Have you seen this desal operation in Australia?

https://en.wikipedia.org/wiki/Sundrop_Farms#/media/File:1604...

It's a farm in the middle of the desert that gets all its water from desalinated sea water powered entirely by an array of mirrors.


I'm fairly skeptical of massively expanding existing RO operations due to how we tend to handle brine - which (from what I've seen) is usually just dumping it in the general area we pump from.

However my past concerns for altering seawater on a planetwide scale are much abated. Rising sea levels and glacier melt have put an end to that.


Better membranes and renewable-powered desalination plants are not going to do anything about the waste problem. Has there been any progress on that?


Brine disposal has always been my concern. I haven't come across anything promising but I'm well out of the loop.


wouldn't releasing brine into the ocean be viable with a suitable dispersal mechanism? Or are there additional chemicals released from the plant?

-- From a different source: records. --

ScCuCaSe3 (scandium copper calcium selenide) (P21/m) by ML-r²SCAN → mean electron effective mass 0.55 electron masses
MgY2SiO6 (Cmm2) by ML-r²SCAN+U → mean electron effective mass 0.56 electron masses
FrPO3 (R3m) by ML-r²SCAN → mean electron effective mass 0.44 electron masses
C6H6N2O5 (P-1) by ML-r²SCAN+rVV10 → mean electron effective mass 5.6 electron masses
rubidium diuranate (P-1) by ML-r²SCAN → mean electron effective mass 16.2 electron masses
Ag3BiS3 (R3c) by ML-r²SCAN+rVV10 → mean electron effective mass 0.51 electron masses
ScAgSeS (R3m) by ML-r²SCAN → mean electron effective mass 0.96 electron masses
Sr3Ca5Mn8O24 (strontium calcium manganese oxide) (Pm) by ML-r²SCAN → mean electron effective mass 0.53 electron masses
yttrium oxyorthogermanate (Pnma) by ML-r²SCAN → mean electron effective mass 0.51 electron masses
Be2B2O5 (C2/c) by ML-r²SCAN → mean electron effective mass 0.75 electron masses
NiMnTiO4 (nickel manganese titanium oxide) (P4322) by ML-r²SCAN+U → mean electron effective mass 3.0 electron masses
K2NaInP2 (Ibam) by ML-r²SCAN+rVV10 → mean electron effective mass 0.228 electron masses
CaMg5Sb4 (P-3m1) by ML-r²SCAN+rVV10 → mean electron effective mass 0.37 electron masses
AgFe2GaS4 (I-42m) by ML-r²SCAN+rVV10 → mean electron effective mass 2.36 electron masses
MgLiRaBaSiN4 (C2) by ML-r²SCAN+rVV10 → mean electron effective mass 1.81 electron masses
KNaS2H2 (C2/m) by ML-r²SCAN+rVV10 → mean electron effective mass 0.42 electron masses
NaMg2V3O10 (P-1) by ML-r²SCAN → mean electron effective mass 14.5 electron masses
In3AlF6 (indium aluminum fluoride) (Fm-3m) by ML-r²SCAN → mean electron effective mass 0.53 electron masses
ZrGeTe3S3 (P-1) by ML-r²SCAN+rVV10 → mean electron effective mass 0.35 electron masses
beryllium fluoride (I-42d) by ML-r²SCAN → mean electron effective mass 0.66 electron masses
CaAg4Br6 (I-42m) by ML-r²SCAN+rVV10 → mean electron effective mass 0.33 electron masses
K6SbCS8 (Pc) by ML-r²SCAN, without spin-orbit coupling, over all directions → mean electron effective mass 4.6 electron masses
Mg5SeS4 (I4/m) by ML-r²SCAN+rVV10 → mean electron effective mass 0.37 electron masses
Ni3TiSb2P6O24 (R3) by ML-r²SCAN+U → mean electron effective mass 10.7 electron masses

Yes. We already do this for all sorts of things, including sewage. (https://en.wikipedia.org/wiki/Marine_outfall)


Can't we just have giant "salt plains" where we allow the brine to evaporate and we just collect the remaining salt/minerals?

Maybe I'm crazy or not informed enough, but I always thought this water-desalination thing was a solved problem. Then I got confused when they talked about how there is "brine waste" and it's a huge ecological problem. Why do they stop short of full evaporation of the brine?